== Directions ==
The entries below hold a line with "Task: estimate the GFN1-xTB" and a line with "2. monoclinic hafnia". Return those lines and all that lie between them, exactly and only.

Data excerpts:
((

DFT results

| Compound | Symmetry | System | Theory | Remark | Result |
|---|---|---|---|---|---|
| bare W(110) | - | surface W atom (bonded to 10 W, and to Cl of the adsorbate; level with the adsorbate-free surface's top heavy atom; one of 7 alike) beside reacted SiCl4 (split into ClSi (on W) and 3 × Cl (on W)), coverage 0.88 per nm² | r²SCAN on r²SCAN+rVV10 geometries | other products may be lower | ground-state partial charge on W from Bader analysis 0.16 e; final-state partial charge on W from Bader analysis, including the charge of the core hole -0.42 e; peak-to-peak variation of the initial-state tungsten 4f7/2 shift among like atoms 0.10 eV |
| Mo (molybdenum) | Im-3m, cubic | W(Mo) | r²SCAN | - | net Bader charge of tungsten -0.18 e; magnetic moment on the W atom 0.0 μ_B; relaxation volume 0.3 Å³; closest W-Mo contact 2.73 Å |
| amorphous HfO2 between W(110) electrodes | - | W atom (bonded to 1 O at 2.12 Å and 10 W at 2.61 to 3.29 Å; in the electrode's outer plane) in a stack | r²SCAN | one small model of the interface; the stack has a lower, rebuilt form | Bader partial charge q of tungsten (ground state) 0.25 e |
| 2H-tungsten diselenide | P6_3/mmc, hexagonal | Ta(W), 2H polytype, at the measured lattice, charge -1, atom: W with 6 Se at 2.52 to 2.53 Å, 3.3 Å from the defect | r²SCAN | - | ground-state q_Bader(W) 1.05 e; shift in the QTAIM atomic charge of W from its value in the defect-free crystal -0.03 e |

Computed values

Crystal & Space group & System & Functional & Calculated VBM–CBM gap [eV] & observed \\
\hline
dicobalt boride (Co2B) & Immm, no. 71 & spin-unpolarized & DFT-r2SCAN & 0.00 & Co2B (I4/mcm): band gap = 0 eV (a metal, no gap) \\
MgHgSi2P4 & I-4 & - & DFT-HSE06 & 2.20 & - \\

Calculated properties

Formula & Space group & Case & Method & Cell parameter a [angstrom] & Length of lattice vector b [angstrom] & c [angstrom] & ⟨d⟩ from the doped site to its 4 NNs [angstrom] & ΔV_atom/V_atom [%] \\
\hline
ordered Hf0.75Zr0.25O2 & Amm2, no. 38 & Nb on the Hf site (site 1 of 2), 1 in every 6 substituted & DFT (r2SCAN) & 3.584 & 7.166 & 10.36 & 2.005 & -0.528 \\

First-principles data

We ran optB88-vdW//rev-vdW-DF2 on the reaction (CH3)2NNH2* → N(CH3)2* + NH2* on Ir(111) precovered with 9.7 F per nm² (1.03 nm² cell) (remark: the same calculation in rev-vdW-DF2 missed its lab check on clean surfaces' barriers; the barrier may be too low, as DFT didn't follow the whole path; any barrier to entering the layer is left out) and found that its energy of the transition state relative to the gas-phase reactant is -3.11 eV.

Simulation summary

H-transfer step from adsorbed CCHCHCHC(C)CHC to the Ru(10-11) surface, CCHCHCHC(C)CHC* → CCHC(C)CHCCHC* + H* by rev-vdW-DF2 (remark: this method missed its lab check) -> transition-state energy relative to the adsorbed reactant 0.83 eV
ZrO$_2$:Er (6.25 cat%) in the monoclinic P21/c phase with compensating V_O on 1.56% of sites, σ = 0, single SQS configuration, Zr$_{30}$Er$_2$O$_{63}$; r2SCAN+rVV10; density 5.966 g/cm³; effective polar phonon frequency 346 cm-1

Computed values

According to r2SCAN+rVV10, Pnma SrHfO3(010) on Fm-3m Au(100) (remark: this method missed its lab check) has a static relative permittivity of the film normal to the interface of 28.6. According to r2SCAN+rVV10, cubic MgAl₂O₄(100) deposited on cubic Ag(100) (remark: this method missed its lab check) has a static relative permittivity of the film normal to the interface of 7.97. At the r2SCAN+rVV10 level, cubic CaF₂(110) deposited on cubic Pd(110) (remark: this method missed its lab check) shows a static relative permittivity of the film normal to the interface of 6.92. At the r2SCAN+rVV10 level, cubic Lu₂O₃(110) deposited on cubic RuAl(110) (remark: this method missed its lab check) shows a static relative permittivity of the film normal to the interface of 12.4. According to r2SCAN+rVV10, cubic LaAlO₃(110) (distorted by relaxation) deposited on cubic Mo(110) (remark: this method missed its lab check) has a static relative permittivity of the film normal to the interface of 27.5. At the r2SCAN+rVV10 level, rhombohedral AlF₃(112̄0) deposited on cubic Au(110) (remark: this method missed its lab check) shows a static relative permittivity of the film normal to the interface of 4.80. According to r2SCAN+rVV10, orthorhombic YScO₃(001) deposited on hexagonal Co(101̄1), which rearranged (remark: this method missed its lab check) has a static relative permittivity of the film normal to the interface of 24.1. According to r2SCAN+rVV10, C2/m Al2O3(100) on P63/mmc Ru(10-10) (remark: this method missed its lab check) has a static relative permittivity of the film normal to the interface of 8.11.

First-principles data

Crystal	Symmetry	Case	Functional	Elastic Debye temperature [K]	experimental value
C4MoNb2Ta	P-1	P-1 configuration	DFT (PBEsol)	691.2	-
AgTi	P4/mmm	-	rev-vdW-DF2	287.2	-
In2O4Yb	C2/m	-	PET-OMat-S (machine-learned potential)	312.7	-
In6AsSb5	Pmm2	-	DFT (PBEsol)	197.8	-
Ge2Ru4Si2TaZr2	Immm	-	DFT (PBEsol)	410.0	-
NbO2	I4_1/amd	-	PET-OMat-S (machine-learned potential)	493.2	NbO2 (low-temperature phase (distorted rutile), I41/a): Debye temperature 596 K (from elastic constants)
Zr2FeSi2	C2/m	-	DFT (r2SCAN)	551.1	-
MgTaOs2	P4/mmm	-	hybrid DFT (HSE06)	353.7	-
Cd2HgMg3Se6	P3m1	-	DFT (PBEsol)	189.9	-
AgO2Pt	P2/m	-	DFT (r2SCAN)	264.8	-
IrRbS2	P6_3/mmc	-	DFT (r2SCAN)	302.7	-
Ag3Ga2Te6Tl	I-4	-	DFT (r2SCAN)	166.9	-
MnO4Zn3	Pmmm	-	DFT (PBEsol)	467.7	-
Cu2Nb	P6/mmm	-	BLYP	395.9	-
AgCdS4Sb	I-4	-	DFT (r2SCAN)	172.2	-
As5B2Ga2In	Imm2	-	MACE-MPA-0 (machine-learned potential)	286.9	-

Computed values

Formula, Space group, Theory, Remark, Enthalpy of mixing ΔH_mix from the R3m end members MoNb2AlC3 and MoTa2AlC3 [meV atom⁻¹]
monoclinic MoTaNbAlC3, No. 6, DFT (LDA), doubtful: it includes the strain energy of another functional's geometry, -0.612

| Compound | Space group | Theory | Remark | Enthalpy of formation [eV per atom] |
|---|---|---|---|---|
| InHBrI | #160 | RPA@r²SCAN | doubtful: it includes the strain energy of another functional's geometry | -0.1 |
| TaTi₂N₃ | #155 | HSE06 | doubtful: it includes the strain energy of another functional's geometry | -1.4 |
| CaBa₂Br₆ | #166 | LDA | - | -2.4 |
| BePb2S3 | Immm | optPBE-vdW | doubtful: it includes the strain energy of another functional's geometry | -0.5 |
| BaRhAg2 | R3m | HSE06 | doubtful: it includes the strain energy of another functional's geometry | -0.1 |
| MgZrPdAg | #216 | optB86b-vdW | - | -0.4 |
| Ta2WSi6 | C222 | r²SCAN+SOC | - | -0.4 |
| BeCdSe2 | P-4m2 | r2SCAN | - | -0.8 |
| SrZrPt₂ | #123 | r2SCAN | - | -1.0 |
| La₂C₂P₄ClF | #6 | PBEsol | - | -0.8 |
| SrMgPd₂Zn | #119 | LDA | doubtful: it includes the strain energy of another functional's geometry | -0.5 |
| ScCuIn | #194 | r2SCAN | - | -0.4 |
| WMo₂Cr | #216 | r2SCAN | - | 0.1 |
| CsLi₂Sb | #59 | SevenNet-0 (machine-learned potential) | - | -0.6 |
| ZrMo3CN3 | P3m1 | r2SCAN | - | -0.6 |
| ScWV₄ | #216 | PET-OMAD-S (machine-learned potential) | - | 0.1 |
| LaCu2P2 | I4/mmm | HSE06 | - | -0.8 |
| Cu2Rh3Al5 | P4/mmm | MACE-MPA-0 (machine-learned potential) | - | -0.7 |
| HgPbSn₂Te₄ | #10 | LDA | - | -0.2 |
| HgBe₄Se₂Te₃ | #160 | SevenNet-0 (machine-learned potential) | - | -0.4 |
| Zn₃SnS₄ | #123 | HSE06 | - | -0.5 |
| MoRu₄Co | #146 | r2SCAN | - | 0.1 |
| Mo₂Si₃C₅ | #160 | r2SCAN | - | 0.0 |
| BaBiBS₄ | #12 | WC | doubtful: it includes the strain energy of another functional's geometry | -1.0 |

Calculated properties

Formula  Symmetry  System  Theory  Result
AgGa2Se4  P-42m  Li substituting for Ag, 1 in 4  r²SCAN+rVV10  N(E) within ~0.4 eV of E$_F$ 0.405 states/eV per atom
cubic As12 Pr1 Ru4  Im-3, No. 204  -  PBEsol+SOC  N(E) within ~0.4 eV of E$_F$ 0.680 states/eV per atom; largest on-site spin moment 1.826 μB; magnitude of the largest atomic orbital magnetic moment 1.543 μB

{"formula": "monoclinic Ni3Pt3Co2", "sg": "Cm, No. 8", "xc": "r²SCAN", "cell volume per atom [Å3/atom]": 13}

Computed values

Q: What does PBE give for VTiW2O8 (Pmmm, orthorhombic) (+3.6% shear strain between [010] and [001]) (remark: doubtful)?
A: The stress in shear is 1.894 GPa.

Task: estimate the r2SCAN result for Mg2GeZnS4 (P4mm, tetragonal) (+1.5% shear strain between [100] and [001]).
Answer: stress in shear 0.655 GPa

Q: What does r2SCAN give for hcp Al (+4.5% shear strain between [1-100] and [11-20])?
A: The stress in shear is 1.830 GPa.

Q: What does PBEsol+D3(BJ) give for CsCNS (Pnma, orthorhombic) (+3.6% shear strain between [010] and [001])?
A: The stress in shear is 0.085 GPa.

Task: estimate the PBE result for Te (Pm-3m, cubic) (+4.5% shear strain between [110] and [001]).
Answer: stress in shear 0.237 GPa

Task: estimate the r2SCAN result for Bi3Y4Sb (Pm-3m, cubic) (+4.5% shear strain between [110] and [001]).
Answer: stress in shear 0.989 GPa

Q: What does PBEsol give for AlCuMn2 (Pmmm, orthorhombic) (+1.5% shear strain between [010] and [100]) (remark: doubtful)?
A: The stress in shear is 1.913 GPa.

Task: estimate the rigid-ion Morse (force field) result for ZrSi3O8 (C2, monoclinic) (+1.5% shear strain between [010] and [100]).
Answer: stress in shear -0.148 GPa

Task: estimate the PBE result for In4SbBi3 (Pmma, orthorhombic) (+4.5% shear strain between [100] and [001]).
Answer: stress in shear 0.809 GPa

Task: estimate the GFN1-xTB (tight binding) result for Ti3HfO8 (P-4m2, tetragonal) (+6.75% shear strain between [110] and [001]).
Answer: stress in shear 1.951 GPa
Calculated properties

1. bcc W Σ5 (310)[001] symmetrical tilt grain boundary with Si impurity, most stable site, one solute atom per 0.79 nm²: r2SCAN shortest Si-W distance from the solute 2.37 Å, Bader charge of the Si solute -0.67 e, Voronoi volume of the Si solute 12.4 Å³
2. monoclinic hafnia (P2$_1$/c), $\mathrm{Mg_{Hf}}$, charge -2: r2SCAN distance from Mg to O (the 4th nearest O) 2.18 Å, stretching force constant between Mg and O (the 4th nearest O) -0.2 eV/Å², distance from Mg to O (the 5th nearest O) 2.24 Å, stretching force constant between Mg and O (the 5th nearest O) -0.9 eV/Å², distance from Mg to O (the 6th nearest O) 2.26 Å, stretching force constant between Mg and O (the 6th nearest O) -0.9 eV/Å²
3. Cu (Fm-3m), Mo on Cu's site at the top of the slip by 1/2[1-10] on (110): r2SCAN Bader charge of Mo (on the site nearest the fault plane) 0.60 e, distance from Mo to its nearest atom (on the site nearest the fault plane) 2.413 Å, Bader charge of Mo (far from the fault) 0.56 e, distance from Mo to its nearest atom (far from the fault) 2.564 Å, relaxation volume (far from the fault) 5.5 Å³
4. α-quartz silicon dioxide, $\mathrm{Vac_{Si}}$, net spin 0 μB at charge 0 and 1 μB at charge -1, in a metastable form at charge -1: r2SCAN (remark: a lower electronic state was found; one charge is never the lowest (negative U); one vibration describes it poorly; such barriers missed their lab check, and real ones can be far lower) classical capture barrier from the configuration-coordinate curves (hole capture at charge -1) 0.11 eV
5. gaseous RuO2, name: ruthenium dioxide: CCSD(T)//ωB97X-D3(BJ) vertical ionization energy 9.96 eV
6. the reaction SiCl3* → SiCl2* + Cl* on Si-terminated TiSi(210) (axes b < c < a): harmonic transition-state theory on optB88-vdW//rev-vdW-DF2 (remark: the same calculation in rev-vdW-DF2 missed its lab check on barriers) log10 of the forward rate constant in s⁻¹ (200 °C) 11.8, log10 of the forward rate constant in s⁻¹ (300 °C) 12.0, log10 of the forward rate constant in s⁻¹ (400 °C) 12.1, log10 of the backward rate constant in s⁻¹ (300 °C, per site at unit coverages) 10.3
7. amorphous InGaZnO4, In atom (bonded to 5 O; to 6 O without the defect; 2.22 Å from the defect) at an O vacancy (charge +2; the missing O was bonded to 3 In and 1 Ga; nearest metals In at 2.2 Å, Ga at 2.2 Å, In at 2.4 Å, In at 2.9 Å and Zn at 3.5 Å): HSE06 on r²SCAN geometries (remark: such values missed their lab check, which had only other elements; a learned potential made the glass) quadrupole coupling C_Q of ¹¹⁵In 195 MHz
8. gas-phase dissociative electron attachment e⁻ + SiH(OEt)3 → Si(OEt)3⁻ + H: B2GP-PLYP-D3(BJ)//ωB97X-D3(BJ) (remark: not checked against measurements) thermochemical threshold energy at 0 K 2.70 eV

{"compound": "HfIn₃N₄", "space_group": "Pm3̄m", "system": "-0.8% equibiaxial strain in (110)", "method": "MACE-MPA-0 (machine-learned potential)", "remark": "without LO-TO splitting", "maximum zone-center phonon frequency (no LO-TO splitting) [cm^-1]": 420}
{"compound": "beryllium", "space_group": "P6₃/mmc", "system": "[0001]–[112̄0] shear strain: +5.4%", "experiment": "unstrained Be (P63/mmc): band gap = 0 eV (a metal, no gap)", "method": "MN12-SX", "theoretical E_gap [eV]": 0.00}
crystal, space group, theory, bulk modulus [GPa]
LaY3Co2In2, Cm, PET-OMat-S (machine-learned potential), 53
BiBa₂RbO (P4/mmm) | r2SCAN+rVV10 (remark: with spin-orbit coupling) | E_hull (compound itself excluded from the hull) 42 meV per atom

At the r2SCAN level, a (10-14)-oriented surface of magnesium zirconate in #161 shows a surface energy σ of 1.75 J/m^2.
At the r2SCAN level, the (110) surface of Ag3Au5 in Cmmm shows a surface energy σ of 1.05 J/m^2.
At the r2SCAN level, the (010) surface of Ta3AlC in Cmcm shows a surface energy σ of 2.61 J/m^2.
According to r2SCAN, the (310) surface of Co3InC in Pm-3m has a surface energy σ of 2.00 J/m^2.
Computed values

Crystal	Space group	Case	Functional	Average nearest-neighbor distance [angstrom]	Shortest center-to-vertex distance in the Li coordination polyhedron [angstrom]	Longest Li–neighbour distance in the first coordination sphere [angstrom]
LiOsO3	#167	+3% biaxial strain in the (0001) plane, other dimensions held	r2SCAN	1.972	2.009	2.009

When the (02-21) surface of Cu4SnP10 (space group R3m) (ending in half a plane of P over Cu3P and, on the other side, ending in half a plane of P over Sn, 3 P and CuP3) is calculated with r²SCAN, the mean E_surf is 0.93 J m⁻² and the half the trace of the mean surface stress tensor (tensile positive) is 1.2 N/m.
We ran r2SCAN with HSE06 band edges on F on S's site in InS (space group Pnnm) and found that its E(+/-) - E_VBM is 1.72 eV and its E_CBM - E(+/-) is 0.48 eV.
We ran r2SCAN+rVV10 with HSE06 band edges on Nb on Zr's site in ZrS2 (space group P63mc) (in the growth that favours it most) and found that its charge-state +1 formation energy (E_F at the VB maximum) is -0.30 eV, its charge-state 0 formation energy (E_F at the VB maximum) is 0.70 eV and its charge-state -1 formation energy (E_F at the VB maximum) is 2.27 eV.
We ran r2SCAN with HSE06 band edges on O vacancy in Lu6Ge4O17 (space group P2/c) (site 2e at 0 0.53 0.25, in the growth that favours it most) (remark: further charges may be stable) and found that its energy of defect formation with the Fermi level at the gap centre is 0.36 eV.
We ran r²SCAN on the (1 1 1) face of Ba2CaSeO6 (space group Fm-3m, no. 225) (a half layer of Ca termination above Ba) and found that its surface energy is 1.24 J m⁻².
We ran HSE06 on Be incorporated on the B sublattice (BeB) in BaAl2O(BO3)2 (space group R32, no. 155) (remark: further charges may be stable) and found that its acceptor ionization energy (0/-) is 1.12 eV and its E_CBM - E(0/-) is 5.27 eV.
We ran r2SCAN with HSE06 band edges on the S self-interstitial (S(i)) in HP2-silicon disulfide and found that its E(+/0) - E_VBM is 0.67 eV, its donor ionization energy (+/0) is 3.19 eV, its E(0/2-) - E_VBM is 3.48 eV and its E_CBM - E(0/2-) is 0.38 eV.
When the (0 0 1) face of C4H4BrCsN2O3 (space group P2_1/c, no. 14) (H termination above O, from the bulk band edges) is calculated with r2SCAN+rVV10, the ionization energy is 5.87 eV.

Sr₂CoTaO₆ in #225, element: O, temperature: 1200, vacancies: 2
functional: PET-MAD, by classical dynamics
remark: an upper limit
log₁₀ Dtr of O (or upper bound) at 1200 K for a vacancy fraction of 2% on its sublattice (universal-potential MD): -7.12 cm²/s
log σ_ion (or upper bound) for O from uMLIP MD at T = 1200 K and 2% O-site vacancy concentration: -1.64 S/cm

))

== Response area ==
Task: estimate the GFN1-xTB (tight binding) result for Ti3HfO8 (P-4m2, tetragonal) (+6.75% shear strain between [110] and [001]).
Answer: stress in shear 1.951 GPa
Calculated properties

1. bcc W Σ5 (310)[001] symmetrical tilt grain boundary with Si impurity, most stable site, one solute atom per 0.79 nm²: r2SCAN shortest Si-W distance from the solute 2.37 Å, Bader charge of the Si solute -0.67 e, Voronoi volume of the Si solute 12.4 Å³
2. monoclinic hafnia (P2$_1$/c), $\mathrm{Mg_{Hf}}$, charge -2: r2SCAN distance from Mg to O (the 4th nearest O) 2.18 Å, stretching force constant between Mg and O (the 4th nearest O) -0.2 eV/Å², distance from Mg to O (the 5th nearest O) 2.24 Å, stretching force constant between Mg and O (the 5th nearest O) -0.9 eV/Å², distance from Mg to O (the 6th nearest O) 2.26 Å, stretching force constant between Mg and O (the 6th nearest O) -0.9 eV/Å²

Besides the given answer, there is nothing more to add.